In a blog post, Kellermann explained how this vulnerability could be exploited. An attacker has to create a pipe and insert arbitrary data so that the PIPE_BUF_FLAG_CAN_MERGE flag is set in all ring entries.
Then the attacker will splice data from the targeted file into the pipe before the target offset. It is a smooth ride afterward as the attacker can write arbitrary data into the pipe, which will overwrite the cached file page rather than creating a new anonymous struct pipe_buffer since the flag is already set.
To make this vulnerability more interesting, it not only works without write permissions, it also works with immutable files, on read-only btrfs snapshots, and on read-only mounts (including CD-ROM mounts).

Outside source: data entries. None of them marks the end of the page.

DFT results

Al2Ag2Te3S (C2, monoclinic)
functional: HSE06
Nv*K* for holes (HSE06): 1.1
hole mass mh along the lowest-mass direction with the HSE06 hybrid functional: 0.28 m₀
largest eigenvalue of the HSE06 hole effective mass tensor: 1.40 m₀
smallest HSE06 direct gap between the top two valence bands near the band edge: 0.13 eV
assured valence-band Fermi surface complexity factor Nv*K* from HSE06: 1.1
assured hole density-of-states effective mass (HSE06): 0.56 m₀

BaSe3 (P-421m, tetragonal)
functional: HSE06
computed minimum direct band gap: 1.99 eV
computed energy gap including spin-orbit interaction: 1.84 eV
experiment: smallest direct gap = 1.7 eV (powder, optical absorption edge), band gap = 1.6 eV (powder, optical absorption edge)

NiZrGe2(113) (P4/nmm, tetragonal)
functional: r²SCAN
γ_surf: 1.6 J m-2

W18VZn17N36 (P-3m1, trigonal)
functional: r²SCAN
net magnetization: 0.0 μ_B/atom

Ti4ZrN6 (Cmcm, orthorhombic), element: N
functional: r2SCAN, initial state alone
mean N 1s core-electron binding energy (CEBE) neglecting final-state effects: 396.39 eV
range of initial-state N 1s binding energies across sites: 1.08 eV

Pt2LaSrP2 (P63/mmc, hexagonal)
functional: r²SCAN
average volume per atom: 22 Å^3/atom

Y3C5 (P4/mmm, tetragonal)
functional: r²SCAN
surface energy for the energetically favored orientation and termination: 1.32 J m-2

Cs2TaNiTe4 (C2/c), (101) surface
functional: r2SCAN+rVV10
γ_surf: 0.3 J m-2

InCaI3 (Cmcm, orthorhombic)
functional: r2SCAN+rVV10
net magnetization: 0.0 μ_B/atom

PaSbO5 (Cmce)
functional: r²SCAN
net magnetization: 0.0 μ_B/atom

MnMgGe (P4/nmm, tetragonal)
functional: r²SCAN
average volume per atom: 18 Å^3/atom
experiment: volume = 17.14 Å³/atom (diffraction)

ScNaP2S6 (P-31c, trigonal)
functional: HSE06
computed E_gap: 3.5 eV

GaZr4C3 (P63/mmc, hexagonal)
functional: GGA-PBEsol
rigidity modulus: 122 GPa
Young's modulus: 296 GPa

Zn16Hf7ZrO32 (C2/m)
functional: r2SCANh
formation enthalpy: -2.5 eV/atom

layered perovskite MnRb2F4
functional: r2SCAN+U+rVV10
formation enthalpy: -3.0 eV/atom

V2Sr3O8 (R-3m, rhombohedral)
functional: r²SCAN
elongation of the Wulff polyhedron: 1
ECS flatness: 1.001
fraction of the Wulff shape covered by the predominant {hkl} family: 42 %
surface energy weighted by Wulff facet area fractions: 0.73 J m-2
formation energy at a particle size of 5 nm: -3.044 eV/atom
ECS sphericity: 0.95

half-Heusler LiInGe (F-43m), (110) surface
functional: r2SCAN+rVV10
vacuum work function: 3.8 eV

Bi2Ba3O8 (R-3m, rhombohedral)
functional: r²SCAN
ε∞ (r2SCAN): 4.03

ZnTi4N3 (P63/mmc)
functional: GGA-PBEsol
net magnetization: 0.0 μ_B/atom

C4S6 (P21/c, monoclinic)
functional: r2SCAN+rVV10
rigidity modulus: 7 GPa
Young's modulus: 18 GPa

MoPt2-type Pt2W
functional: GGA-PBEsol
incompressibility: 325 GPa

In2TeSe2 (I41md, tetragonal)
functional: HSE06
computed minimum direct band gap: 2.19 eV
computed energy gap including spin-orbit interaction: 2.02 eV

ZnGdCsTe3 (Cmcm, orthorhombic)
functional: r2SCAN+rVV10
formation enthalpy: -1.3 eV/atom

Ti3Se2S4 (P3m1, trigonal)
functional: r2SCAN+D4
average volume per atom: 20 Å^3/atom

Zn2Mo3N (P4132, cubic)
functional: r²SCAN
density ρ: 9.25 g cm⁻³
decomposition energy (negative if stable): 32 meV atom⁻¹
cohesive energy: 4.30 eV/atom
total DOS at the Fermi energy: 0.54 per eV per atom

Ti3Fe7O15 (Cc, monoclinic)
functional: r2SCAN+U
average volume per atom: 10 Å^3/atom

Nb2SrBa3O9(0001) (P63/m, hexagonal)
functional: r²SCAN
γ_surf: 0.8 J m-2

AlTi2N MAX phase(10-10)
functional: the study of adsorption in HSE06 (starting from r2SCAN's structures)
HSE06 adsorption energy of H: -0.87 eV
OH adsorption energy (HSE06): -1.775 eV
HSE06 adsorption energy of H relative to that of OH: 0.90 eV

MgCd3Te4 (P-43m)
functional: DD-r2SCANH with spin-orbit coupling
difference between the lowest direct and fundamental band gaps (E_dir − Eg) in DD-r2SCANH: 0.00 eV

InMgSm (P-62m, hexagonal)
functional: r²SCAN
formation enthalpy: -0.5 eV/atom

Zr3HfN2 (Amm2, orthorhombic)
functional: r2SCAN+rVV10
average volume per atom: 16 Å^3/atom

Ta6SnSb (Pm-3), (211) surface
functional: the study of adsorption in HSE06+D4 (starting from r2SCAN's structures)
hydrogen adsorption energy E_ads at the HSE06-D4 level: -1.08 eV
HSE06-D4 adsorption energy of OH: -1.83 eV
E_ads(H) − E_ads(OH) (HSE06+D4): 0.74 eV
DFT results

Au5CuSn6 (R-3, #148)
functional: r2SCAN
electronic density of states near the Fermi level (within about 0.4 eV): 0.328 states/eV per atom

3R-molybdenum disulphide (R3m, #160)
functional: r2SCAN
hole conductivity effective mass (directional harmonic mean): 0.653 m_0
experiment: MoS2 (2H, P63/mmc): hole mass 0.8 m_e (in the basal plane, 20 K, ARPES)

RuNiAl6(11-20) surface (P-6m2, #187), 10.4 Å thick layer
functional: PBE
remark: doubtful: it includes the strain energy of another functional's geometry
surface energy per unit area: 1.13 J/m2

lonsdaleite germanium(10-10) surface, film thickness: 3.5 Å, termination: H
functional: PBEsol
E_surf with the bulk solid and H2 molecules as reference states: 0.295 J/m2

FeCoNi(11-20) surface (P3m1, #156), 10.0 Å thick layer
functional: PBE
magnetization M: 1.68 μB per atom

WSiC2 (P63mc), (11-20) surface, 7.7 Å film
functional: PBE
work function φ: 4.63 eV

ZrSeTe (P3m1, #156), two-dimensional (2D) nanosheet, layer count 2
functional: PBE+D3(BJ)
cleavage energy: 0.52 J/m2

SnPb3Se2Te2 (C2/m), (100) surface, 14.4 Å film
functional: PBE
remark: doubtful: it includes the strain energy of another functional's geometry
surface energy per unit area: 0.25 J/m2

ordered Mg0.75Zn0.25O(11-20) surface (R-3m, #166), 7.5 Å thick layer
functional: HSEsol
calculated bandgap energy: 2.81 eV

ordered RbCl0.5I0.5(110) surface (P4/mmm, #123), 5.8 Å thick layer
functional: r2SCAN
mean nearest-neighbour (NN) spacing: 3.391 Å
separation of the film's two opposite outermost atomic planes: 3.421 Å
shortest interatomic distance: 3.275 Å

beta-molybdenum disilicide(0001) surface (P6222, #180), 11.0 Å thick layer
functional: PW91
calculated bandgap energy: 0.00 eV

ordered Sn0.5Ge0.5O2(010) surface (Cmmm, #65), 16.4 Å thick layer
functional: SevenNet-l3i5 (machine-learned potential)
surface energy per unit area: 0.96 J/m2

HgZn3Te4 (Cm)
functional: PET-MAD-S 1.6 (machine-learned potential)
ΔE_f: -0.48 eV atom⁻¹

Ga3Al3As2P4 (Cm, #8)
functional: GFN1-xTB (tight binding)
speed of sound (longitudinal, polycrystalline): 5.547 km/s
transverse wave speed c_T in a polycrystalline solid: 3.120 km/s
Debye temperature from elastic constants: 368.4 K

Ta2Nb2SeS3Te4, two-dimensional (2D) nanosheet
functional: PBE+rVV10L
remark: doubtful: it includes the strain energy of another functional's geometry
ΔE_f: -0.66 eV atom⁻¹

cinnabar (mercury sulfide), (10-10) face, 8.3 Å thick layer
functional: PET-OMAD-S+D3(BJ) (machine-learned potential)
surface energy per unit area: 0.97 J/m2

CdSnTe3(11-20) surface (R3m, #160), 8.8 Å thick layer
functional: PBE
surface energy per unit area: -0.01 J/m2

delafossite copper indium oxide(11-20) surface, 8.4 Å thick layer
functional: LDA+U
remark: doubtful: it includes the strain energy of another functional's geometry
surface energy per unit area: 1.21 J/m2

cadmium metastannate, (0001)-oriented slab, approximately 15 Å thick, indexed in the unit cell of the ordered structure
functional: HSE06@PBE
calculated min. direct gap: 3.115 eV

CuAl3 (Pm-3m)
functional: PBE
lattice parameter along the a axis: 3.925 Å
density: 3.969 g cm⁻³
mean nearest-neighbour (NN) spacing: 2.775 Å
shortest interatomic distance: 2.775 Å

WC-type TaC (P-6m2), (11-20) surface, 7.6 Å film
functional: PBE
surface energy per unit area: 2.46 J/m2
experiment: TaC (phase not stated): mean surface energy 1.29 J/m² (1373 K)

Mn3Sn(0001) surface (P63/mmc, #194), 6.4 Å thick layer
functional: PBE
magnetization M: 1.63 μB per atom

MgZn2O3 (Cm, #8)
functional: LDA
ΔE_f: -2.15 eV atom⁻¹

CdSc2O4 (Fd-3m, #227), neutral Sc vacancy, 28-atom simulation cell
functional: PBEsol
largest local spin magnetic moment μ_spin: 0.419 Bohr magnetons

Sb2Te3 (R-3m), sheet, 3 layers
functional: HSE06
calculated bandgap energy: 0.43 eV
experiment: bulk Sb2Te3 (rhombohedral, R-3m): band gap 0.3 eV

Sc2InY3Al6N12 (P31m)
functional: PBE
conduction-band effective mass: 0.28 m_0

TiVC2 (R-3m), (10-10) surface, 3.5 Å film
functional: PBE
mean nearest-neighbour (NN) spacing: 1.983 Å
separation of the film's two opposite outermost atomic planes: 2.259 Å
shortest interatomic distance: 1.935 Å

ordered W0.5Mo0.5Si2 (C2/m, #12)
functional: PBEsol
mean atomic volume: 13.4 Å^3/atom

PbCdTe2(11-20) surface (R-3m, #166), 8.8 Å thick layer
functional: PBEsol
mean nearest-neighbour (NN) spacing: 2.863 Å
separation of the film's two opposite outermost atomic planes: 7.417 Å
shortest interatomic distance: 2.793 Å

Rb2KAsClF5 (I4mm, #107)
functional: PBEsol
ΔE_f: -2.37 eV atom⁻¹

PtSSe (C2/m, #12), two-dimensional (2D) nanosheet, layer count 2
functional: optB86b-vdW
ionisation energy: 5.43 eV

sudovikovite (platinum diselenide), two-dimensional (2D) nanosheet, layer count 2
functional: rVV10
ionisation energy: 5.16 eV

That is because the page cache is always writable (by the kernel), and writing to a pipe never checks any permissions.
Kellermann
Likely Limitations
In theory, it seems easy to exploit Dirty Pipe to overwrite files on a device, gain elevated privileges, and laterally move inside networks to execute arbitrary codes, extract sensitive data, and hijack devices.
However, the flaw has its limitations. The bug can be exploited if the attacker has read permissions and the offset isn’t on a page boundary. Moreover, they cannot resize the file, and the write cannot cross a page boundary as well.
The vulnerability has been fixed in Linux versions 5.16.11, 5.15.25, and 5.10.102, and patches will be released soon.